**TASK OBJECTIVE:** Look in the material below for the line with "E_gap 2.5 eV" and the line with "affinity χ 3.3 eV", then set down exactly those two lines and all lines between, nothing more.

**DATA FOR THIS TASK:**
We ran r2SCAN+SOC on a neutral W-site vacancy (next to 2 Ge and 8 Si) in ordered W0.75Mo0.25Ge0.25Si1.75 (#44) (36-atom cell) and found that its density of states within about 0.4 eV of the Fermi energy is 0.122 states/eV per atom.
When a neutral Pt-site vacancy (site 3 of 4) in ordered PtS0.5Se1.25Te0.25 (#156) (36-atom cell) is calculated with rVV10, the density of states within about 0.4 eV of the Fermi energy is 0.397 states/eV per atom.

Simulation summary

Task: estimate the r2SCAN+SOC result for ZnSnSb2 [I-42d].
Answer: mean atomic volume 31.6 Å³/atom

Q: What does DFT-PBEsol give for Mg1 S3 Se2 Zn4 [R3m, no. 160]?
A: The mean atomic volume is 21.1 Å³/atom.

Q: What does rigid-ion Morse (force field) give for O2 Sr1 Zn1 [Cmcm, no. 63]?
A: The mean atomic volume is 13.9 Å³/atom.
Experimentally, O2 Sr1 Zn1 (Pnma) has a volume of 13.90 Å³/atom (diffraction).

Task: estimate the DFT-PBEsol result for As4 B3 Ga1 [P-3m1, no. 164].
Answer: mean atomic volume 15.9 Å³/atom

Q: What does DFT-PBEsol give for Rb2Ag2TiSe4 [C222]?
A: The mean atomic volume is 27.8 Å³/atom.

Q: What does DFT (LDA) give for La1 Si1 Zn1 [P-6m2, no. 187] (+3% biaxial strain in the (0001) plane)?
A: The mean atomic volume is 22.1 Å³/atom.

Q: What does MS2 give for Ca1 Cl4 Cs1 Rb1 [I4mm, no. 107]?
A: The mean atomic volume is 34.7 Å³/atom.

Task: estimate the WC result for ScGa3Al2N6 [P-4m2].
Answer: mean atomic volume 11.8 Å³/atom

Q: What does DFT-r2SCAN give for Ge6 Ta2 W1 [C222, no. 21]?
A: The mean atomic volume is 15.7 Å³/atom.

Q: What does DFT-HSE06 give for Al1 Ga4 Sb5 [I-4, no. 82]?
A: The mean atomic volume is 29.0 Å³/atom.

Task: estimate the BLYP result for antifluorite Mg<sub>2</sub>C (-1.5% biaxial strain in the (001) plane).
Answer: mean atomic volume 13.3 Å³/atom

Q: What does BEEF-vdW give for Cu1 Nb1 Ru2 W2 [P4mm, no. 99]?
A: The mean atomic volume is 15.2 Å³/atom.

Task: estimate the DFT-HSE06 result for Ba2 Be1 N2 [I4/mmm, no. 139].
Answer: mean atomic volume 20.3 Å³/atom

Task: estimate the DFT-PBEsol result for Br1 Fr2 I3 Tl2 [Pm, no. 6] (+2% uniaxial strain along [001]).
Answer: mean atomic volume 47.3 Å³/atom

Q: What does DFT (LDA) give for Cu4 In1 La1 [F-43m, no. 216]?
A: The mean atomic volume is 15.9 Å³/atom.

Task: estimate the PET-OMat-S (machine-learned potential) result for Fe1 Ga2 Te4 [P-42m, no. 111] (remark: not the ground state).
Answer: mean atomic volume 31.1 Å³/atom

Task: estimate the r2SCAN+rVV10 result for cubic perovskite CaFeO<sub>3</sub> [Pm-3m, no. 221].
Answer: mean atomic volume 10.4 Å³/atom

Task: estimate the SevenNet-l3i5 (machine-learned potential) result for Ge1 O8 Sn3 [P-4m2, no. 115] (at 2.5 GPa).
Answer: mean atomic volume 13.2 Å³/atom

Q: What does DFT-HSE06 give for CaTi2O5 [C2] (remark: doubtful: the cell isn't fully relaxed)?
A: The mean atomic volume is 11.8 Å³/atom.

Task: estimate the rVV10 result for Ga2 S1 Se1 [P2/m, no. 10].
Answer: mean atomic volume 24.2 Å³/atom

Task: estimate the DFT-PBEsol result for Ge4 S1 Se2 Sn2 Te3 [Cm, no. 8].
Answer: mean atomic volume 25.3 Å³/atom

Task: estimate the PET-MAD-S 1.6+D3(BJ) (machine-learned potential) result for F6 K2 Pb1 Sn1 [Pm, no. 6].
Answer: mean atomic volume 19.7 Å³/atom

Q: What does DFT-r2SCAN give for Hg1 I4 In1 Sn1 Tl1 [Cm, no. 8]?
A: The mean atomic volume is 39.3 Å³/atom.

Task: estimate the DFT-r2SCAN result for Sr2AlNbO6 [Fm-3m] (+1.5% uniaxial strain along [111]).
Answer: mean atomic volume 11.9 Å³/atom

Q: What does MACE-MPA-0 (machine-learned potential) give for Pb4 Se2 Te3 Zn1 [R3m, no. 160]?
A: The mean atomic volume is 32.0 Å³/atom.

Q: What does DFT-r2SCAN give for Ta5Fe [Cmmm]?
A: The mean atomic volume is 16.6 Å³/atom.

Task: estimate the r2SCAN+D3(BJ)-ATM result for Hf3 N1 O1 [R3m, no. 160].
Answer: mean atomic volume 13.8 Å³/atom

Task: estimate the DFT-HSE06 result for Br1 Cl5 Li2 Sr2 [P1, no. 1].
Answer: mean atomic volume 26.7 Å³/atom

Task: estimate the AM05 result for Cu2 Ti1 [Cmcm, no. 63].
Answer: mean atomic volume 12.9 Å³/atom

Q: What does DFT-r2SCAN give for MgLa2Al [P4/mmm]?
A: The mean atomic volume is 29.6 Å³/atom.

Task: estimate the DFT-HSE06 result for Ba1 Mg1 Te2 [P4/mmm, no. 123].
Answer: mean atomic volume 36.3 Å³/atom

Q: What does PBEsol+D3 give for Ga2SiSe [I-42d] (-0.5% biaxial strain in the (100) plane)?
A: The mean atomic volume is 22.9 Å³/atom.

---

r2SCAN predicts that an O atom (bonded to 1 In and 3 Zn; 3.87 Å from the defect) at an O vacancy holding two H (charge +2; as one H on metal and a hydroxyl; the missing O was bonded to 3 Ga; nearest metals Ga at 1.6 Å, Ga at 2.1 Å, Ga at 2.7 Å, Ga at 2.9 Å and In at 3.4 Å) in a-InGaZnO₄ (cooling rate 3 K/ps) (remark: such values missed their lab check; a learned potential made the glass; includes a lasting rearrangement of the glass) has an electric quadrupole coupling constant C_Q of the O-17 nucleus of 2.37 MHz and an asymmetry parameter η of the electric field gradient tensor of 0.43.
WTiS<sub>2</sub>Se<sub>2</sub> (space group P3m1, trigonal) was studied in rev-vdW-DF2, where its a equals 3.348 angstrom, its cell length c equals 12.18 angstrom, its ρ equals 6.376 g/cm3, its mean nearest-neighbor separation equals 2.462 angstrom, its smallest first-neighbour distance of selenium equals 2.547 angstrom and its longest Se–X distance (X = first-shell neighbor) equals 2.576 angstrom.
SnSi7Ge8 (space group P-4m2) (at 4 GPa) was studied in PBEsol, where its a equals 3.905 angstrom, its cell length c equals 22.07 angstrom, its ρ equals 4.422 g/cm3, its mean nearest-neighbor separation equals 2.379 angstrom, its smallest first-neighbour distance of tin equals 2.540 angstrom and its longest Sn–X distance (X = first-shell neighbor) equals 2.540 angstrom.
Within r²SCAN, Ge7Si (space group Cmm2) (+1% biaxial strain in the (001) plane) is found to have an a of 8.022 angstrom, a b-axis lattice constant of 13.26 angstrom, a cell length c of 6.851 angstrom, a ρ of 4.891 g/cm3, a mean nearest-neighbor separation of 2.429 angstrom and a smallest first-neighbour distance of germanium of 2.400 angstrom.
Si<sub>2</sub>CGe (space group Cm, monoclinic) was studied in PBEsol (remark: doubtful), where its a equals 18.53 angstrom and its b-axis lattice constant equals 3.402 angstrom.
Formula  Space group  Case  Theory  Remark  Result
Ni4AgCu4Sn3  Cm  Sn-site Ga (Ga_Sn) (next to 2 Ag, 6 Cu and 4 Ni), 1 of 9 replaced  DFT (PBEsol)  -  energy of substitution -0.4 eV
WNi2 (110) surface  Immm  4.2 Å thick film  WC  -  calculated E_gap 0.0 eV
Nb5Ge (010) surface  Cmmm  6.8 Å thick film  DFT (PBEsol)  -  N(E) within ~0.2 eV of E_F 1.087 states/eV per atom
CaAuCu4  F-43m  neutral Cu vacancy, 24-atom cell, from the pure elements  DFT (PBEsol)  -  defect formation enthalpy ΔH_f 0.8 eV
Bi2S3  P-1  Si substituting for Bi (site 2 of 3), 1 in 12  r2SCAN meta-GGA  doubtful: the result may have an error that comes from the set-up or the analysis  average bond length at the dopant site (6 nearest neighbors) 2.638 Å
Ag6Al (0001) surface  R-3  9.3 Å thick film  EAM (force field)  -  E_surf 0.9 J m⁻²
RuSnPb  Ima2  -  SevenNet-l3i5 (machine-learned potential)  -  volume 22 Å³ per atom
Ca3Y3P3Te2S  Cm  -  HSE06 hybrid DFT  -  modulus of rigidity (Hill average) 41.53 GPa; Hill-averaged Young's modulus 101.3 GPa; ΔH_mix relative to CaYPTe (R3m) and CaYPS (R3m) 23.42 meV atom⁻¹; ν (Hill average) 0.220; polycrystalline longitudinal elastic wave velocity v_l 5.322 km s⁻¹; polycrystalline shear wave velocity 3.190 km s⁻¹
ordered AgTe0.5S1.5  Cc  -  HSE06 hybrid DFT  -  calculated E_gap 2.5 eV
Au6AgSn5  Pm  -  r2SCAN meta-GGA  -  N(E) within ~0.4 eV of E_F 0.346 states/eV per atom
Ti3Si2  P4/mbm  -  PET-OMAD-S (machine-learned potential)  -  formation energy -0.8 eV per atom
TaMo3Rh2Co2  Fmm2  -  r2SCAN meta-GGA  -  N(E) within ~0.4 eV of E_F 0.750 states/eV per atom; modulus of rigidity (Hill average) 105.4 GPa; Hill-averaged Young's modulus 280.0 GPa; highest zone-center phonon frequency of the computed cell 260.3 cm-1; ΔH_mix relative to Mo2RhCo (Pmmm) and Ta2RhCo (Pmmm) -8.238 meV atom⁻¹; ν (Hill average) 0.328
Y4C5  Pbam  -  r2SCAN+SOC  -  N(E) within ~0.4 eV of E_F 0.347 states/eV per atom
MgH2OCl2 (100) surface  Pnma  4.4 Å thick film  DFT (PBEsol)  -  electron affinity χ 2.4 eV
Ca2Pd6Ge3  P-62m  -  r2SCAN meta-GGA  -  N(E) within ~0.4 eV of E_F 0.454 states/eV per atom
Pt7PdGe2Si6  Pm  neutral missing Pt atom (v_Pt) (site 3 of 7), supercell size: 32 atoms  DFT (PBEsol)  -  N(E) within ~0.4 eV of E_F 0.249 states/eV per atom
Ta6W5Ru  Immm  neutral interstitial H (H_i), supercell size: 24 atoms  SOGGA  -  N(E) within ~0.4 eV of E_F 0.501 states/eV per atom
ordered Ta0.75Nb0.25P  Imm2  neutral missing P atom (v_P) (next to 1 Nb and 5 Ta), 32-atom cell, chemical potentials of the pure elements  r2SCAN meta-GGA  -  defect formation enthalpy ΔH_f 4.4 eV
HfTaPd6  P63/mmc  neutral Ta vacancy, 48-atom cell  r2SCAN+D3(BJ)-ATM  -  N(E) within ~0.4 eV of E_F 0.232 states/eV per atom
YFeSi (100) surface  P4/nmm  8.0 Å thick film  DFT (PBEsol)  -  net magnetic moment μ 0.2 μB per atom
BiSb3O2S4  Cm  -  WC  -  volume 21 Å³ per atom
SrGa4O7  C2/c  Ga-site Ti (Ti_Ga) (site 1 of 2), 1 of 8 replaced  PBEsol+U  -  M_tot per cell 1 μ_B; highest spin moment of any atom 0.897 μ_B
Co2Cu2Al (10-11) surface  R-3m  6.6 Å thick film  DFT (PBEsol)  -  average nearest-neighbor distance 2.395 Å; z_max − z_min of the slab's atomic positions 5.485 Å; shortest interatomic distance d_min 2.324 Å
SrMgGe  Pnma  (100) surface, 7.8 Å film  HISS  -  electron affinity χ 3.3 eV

**RESULT:**
ordered AgTe0.5S1.5  Cc  -  HSE06 hybrid DFT  -  calculated E_gap 2.5 eV
Au6AgSn5  Pm  -  r2SCAN meta-GGA  -  N(E) within ~0.4 eV of E_F 0.346 states/eV per atom
Ti3Si2  P4/mbm  -  PET-OMAD-S (machine-learned potential)  -  formation energy -0.8 eV per atom
TaMo3Rh2Co2  Fmm2  -  r2SCAN meta-GGA  -  N(E) within ~0.4 eV of E_F 0.750 states/eV per atom; modulus of rigidity (Hill average) 105.4 GPa; Hill-averaged Young's modulus 280.0 GPa; highest zone-center phonon frequency of the computed cell 260.3 cm-1; ΔH_mix relative to Mo2RhCo (Pmmm) and Ta2RhCo (Pmmm) -8.238 meV atom⁻¹; ν (Hill average) 0.328
Y4C5  Pbam  -  r2SCAN+SOC  -  N(E) within ~0.4 eV of E_F 0.347 states/eV per atom
MgH2OCl2 (100) surface  Pnma  4.4 Å thick film  DFT (PBEsol)  -  electron affinity χ 2.4 eV
Ca2Pd6Ge3  P-62m  -  r2SCAN meta-GGA  -  N(E) within ~0.4 eV of E_F 0.454 states/eV per atom
Pt7PdGe2Si6  Pm  neutral missing Pt atom (v_Pt) (site 3 of 7), supercell size: 32 atoms  DFT (PBEsol)  -  N(E) within ~0.4 eV of E_F 0.249 states/eV per atom
Ta6W5Ru  Immm  neutral interstitial H (H_i), supercell size: 24 atoms  SOGGA  -  N(E) within ~0.4 eV of E_F 0.501 states/eV per atom
ordered Ta0.75Nb0.25P  Imm2  neutral missing P atom (v_P) (next to 1 Nb and 5 Ta), 32-atom cell, chemical potentials of the pure elements  r2SCAN meta-GGA  -  defect formation enthalpy ΔH_f 4.4 eV
HfTaPd6  P63/mmc  neutral Ta vacancy, 48-atom cell  r2SCAN+D3(BJ)-ATM  -  N(E) within ~0.4 eV of E_F 0.232 states/eV per atom
YFeSi (100) surface  P4/nmm  8.0 Å thick film  DFT (PBEsol)  -  net magnetic moment μ 0.2 μB per atom
BiSb3O2S4  Cm  -  WC  -  volume 21 Å³ per atom
SrGa4O7  C2/c  Ga-site Ti (Ti_Ga) (site 1 of 2), 1 of 8 replaced  PBEsol+U  -  M_tot per cell 1 μ_B; highest spin moment of any atom 0.897 μ_B
Co2Cu2Al (10-11) surface  R-3m  6.6 Å thick film  DFT (PBEsol)  -  average nearest-neighbor distance 2.395 Å; z_max − z_min of the slab's atomic positions 5.485 Å; shortest interatomic distance d_min 2.324 Å
SrMgGe  Pnma  (100) surface, 7.8 Å film  HISS  -  electron affinity χ 3.3 eV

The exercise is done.